PASSAGE SHOWN →
=== Begin Enclosure ===

Re: Getting beyond the ping pong match (was RE: Cleaning House)

On May 6, 2007, at 00:46, Jukka K. Korpela wrote:

> On Sun, 6 May 2007, Henri Sivonen wrote:
>> When Google started inferring authority from links, did they ask  
>> anyone if they had the right?
> I have no idea of what you mean by "inferring authority", but why  
> would that matter?

I meant computing the Page Rank. It is based on an observation about  
how markup is used without being based on a standard stating that  
markup should be used to communicate what is inferred.

> If someone makes wrong or questionable inferences, is that an  
> excuse for making such inferences part of a specification?

In some cases, inferences may be useful if they are predominantly  
right and wrong only a relatively rarely. When making inferences from  
Web content, it isn't useful to reject an idea based on a single  
counter example (or a handful thereof) because if you did, you  
couldn't infer anything. (Which, I presume, would be less useful than  
making a lot of right inferences and a few wrong ones.)

>>> (For example, in my page about intellectual rights, I may well  
>>> have marked parts _discussing_ copyright issues with such an  
>>> attribute,
>> I know you have pages discussing copyright but do you really use  
>> class='copyright' for something other than copyright notices?
> I don't think my actual usage matters the least here. I simply  
> presented a plausible example.

Actual usage does matter when assessing what inferences can be made  
in *practice*.

>> Do you expect the usage of class='copyright' for something other  
>> than copyright notices to be a common practice to a degree that it  
>> would be unreasonable to assume that class='copyright' marks a  
>> copyright notice?
> I'm not making assumptions. _You_ would make a wild assumption if  
> you assume that class='copyright' marks a copyright notice.

Considering that research shows that "copyright" is one of the most  
common class values, it is a reasonable hypothesis that it is used to  
mark up copyright notices and that there is demand for markup for  
copyright notices. If it indeed is the case that the vast majority of  
class='copyright' is meant to mark up copyright notices, paving this  
cowpath requires fewer people to change their way than badgering all  
of them to switch to something new and theoretically more pure.

Of course, in making this call, consumer use cases for identifying  
human-readable copyright notices should be considered to determine if  
there are consumer use cases and if so how much they are harmed by  
noise (i.e. class='copyright' not marking a copyright notice).

Henri Sivonen

Received on Sunday, 6 May 2007 12:54:54 UTC

=== End Enclosure ===

EXERCISE REQUIREMENTS →
A: According to the message on class='copyright', what does research show about "copyright" as a class value?
B: Decide whether each statement agrees with the message on class='copyright', answering yes or no and quoting the words that settle it. (i) Page Rank is based on a standard stating that markup should be used to communicate what is inferred. (ii) Actual usage matters when assessing what inferences can be made in practice. (iii) When making inferences from Web content, a single counter example is a useful ground for rejecting an idea.

DATA →
=== Begin Enclosure ===

Task: estimate the PBEsol result for Hf₃WO₈ [P-4m2].
Answer: average volume per atom 10.6 Å^3/atom

Q: What does r2SCAN give for γ-TiAl (uniaxial strain ε = +1.5% along [110])?
A: The average volume per atom is 16.2 Å^3/atom.

Task: estimate the PBEsol result for Ba2CaTe3 [P-3m1].
Answer: average volume per atom 38.1 Å^3/atom

Task: estimate the r2SCAN result for LaYRh₂In₄ [C2/m].
Answer: average volume per atom 22.5 Å^3/atom

Task: estimate the HSE06 result for NpPd₂Si₂ [I4/mmm] ((110) in-plane biaxial strain of +1.2%) (remark: not the ground state).
Answer: average volume per atom 17.6 Å^3/atom

Task: estimate the Tersoff (force field) result for SiO₂ [P1] (uniaxial strain ε = -1% along [100]).
Answer: average volume per atom 18.6 Å^3/atom
Experiment gives unstrained SiO2 (P1) a volume of 14.74 Å³/atom (diffraction).

Q: What does rev-vdW-DF2 give for BiOF [P3m1]?
A: The average volume per atom is 17.0 Å^3/atom.
In the lab, BiOF (P4/nmm) shows a volume of 14.66 Å³/atom (diffraction).

Task: estimate the r2SCAN+rVV10 result for β-PbO [Pbcm].
Answer: average volume per atom 19.2 Å^3/atom
Experimentally, it has a volume of 19.30 Å³/atom (diffraction).

Task: estimate the LDA result for Pb₃AsClBr₂ [P4/mmm].
Answer: average volume per atom 30.9 Å^3/atom

Task: estimate the optPBE-vdW result for Ag₂HgSnSe₂Te₂ [C2].
Answer: average volume per atom 32.3 Å^3/atom

Task: estimate the GAM result for CuPS₃ [P4₂/mnm].
Answer: average volume per atom 22.6 Å^3/atom

Q: What does HSE06 give for ScAl₂N₃ [Amm2]?
A: The average volume per atom is 11.0 Å^3/atom.

Task: estimate the PET-MAD-S 1.6 (machine-learned potential) result for Ti₂TaC [P6₃/mmc] (10 GPa).
Answer: average volume per atom 13.5 Å^3/atom

Q: What does rigid-ion Morse (force field) give for CaGe₄O₉ [C2] ((010) in-plane biaxial strain of +1%)?
A: The average volume per atom is 12.9 Å^3/atom.

Q: What does LDA give for ordered Al₀.₇₅Ga₀.₂₅SF [P3m1]?
A: The average volume per atom is 17.9 Å^3/atom.

Task: estimate the HSE06 result for AgSc₄AlSe₈ [P-42m] (uniaxial strain ε = +2.4% along [100]).
Answer: average volume per atom 29.6 Å^3/atom

Q: What does HSE06 give for Sr₄Pd₈Bi₃Sb [Fmm2] ((010) in-plane biaxial strain of +1.5%)?
A: The average volume per atom is 25.1 Å^3/atom.

Q: What does PET-OMat-S (machine-learned potential) give for TaPd₆Al [P4/mmm] (uniaxial strain ε = -1% along [001])?
A: The average volume per atom is 15.2 Å^3/atom.

Task: estimate the vdW-DF-C09 result for ordered Mg₀.₅Cd₀.₅S₀.₇₅Te₀.₂₅ [R3m].
Answer: average volume per atom 26.2 Å^3/atom

Task: estimate the vdW-DF2 result for FePtPdCu [I-4m2].
Answer: average volume per atom 15.2 Å^3/atom

Q: What does HSE06 give for LiCa2AgCl6 [R3] (at 0.5 GPa)?
A: The average volume per atom is 24.6 Å^3/atom.

Task: estimate the MACE-MPA-0 (machine-learned potential) result for VO₂(R) (uniaxial strain ε = -0.75% along [110]).
Answer: average volume per atom 10.3 Å^3/atom
As measured, unstrained VO2 (P42/mnm) has a volume of 9.77 Å³/atom (diffraction).

Task: estimate the r2SCAN+rVV10 result for C₃₀H₁₂O₄ [P-1] (8 GPa).
Answer: average volume per atom 7.5 Å^3/atom
In experiments on C30H12O4 (P-1) at ambient pressure, the volume is 9.64 Å³/atom (100 K, diffraction).

Q: What does rev-vdW-DF2 give for TiPt₂S₃Se₃ [P3m1] ((0001) in-plane biaxial strain of -0.8%)?
A: The average volume per atom is 20.3 Å^3/atom.

Q: What does MACE-MPA-0 (machine-learned potential) give for RbY₂TlSe₄ [P-6m2] ((11-20) in-plane biaxial strain of +2%)?
A: The average volume per atom is 31.7 Å^3/atom.

Q: What does PBEsol give for Ti₄Mn₃Rh [P4/mmm] (uniaxial strain ε = -1.5% along [110])?
A: The average volume per atom is 13.0 Å^3/atom.

Task: estimate the PBEsol result for Pb3ZrTi2O9 [P4/mmm] (at 1.5 GPa).
Answer: average volume per atom 12.7 Å^3/atom

Task: estimate the mBEEF result for Hf₄CdGaN₂ [P-6m2].
Answer: average volume per atom 15.7 Å^3/atom

Q: What does MACE-MPA-0 (machine-learned potential) give for VTi2Si3C6 [P3m1] (+1% uniaxial strain along [11-20])?
A: The average volume per atom is 11.6 Å^3/atom.

Q: What does r2SCAN give for ordered In₀.₂Al₀.₈As₀.₈Sb₀.₂ [I-4m2]?
A: The average volume per atom is 25.2 Å^3/atom.

Q: What does PBEsol give for Nd₂AlNO₃ [I4mm]?
A: The average volume per atom is 11.9 Å^3/atom.
Experiment gives Nd2AlNO3 (I4mm) a volume of 12.28 Å³/atom (diffraction).

Q: What does r2SCAN give for MgLuPd4In2 [R-3m] (+0.75% uniaxial strain along [0001])?
A: The average volume per atom is 17.7 Å^3/atom.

=== End Enclosure ===

TASK SOLUTIONS →
A: It is one of the most common class values.

B:
(i) No: "without being based on a standard"
(ii) Yes: "Actual usage does matter"
(iii) No: "it isn't useful to reject an idea based on a single counter example"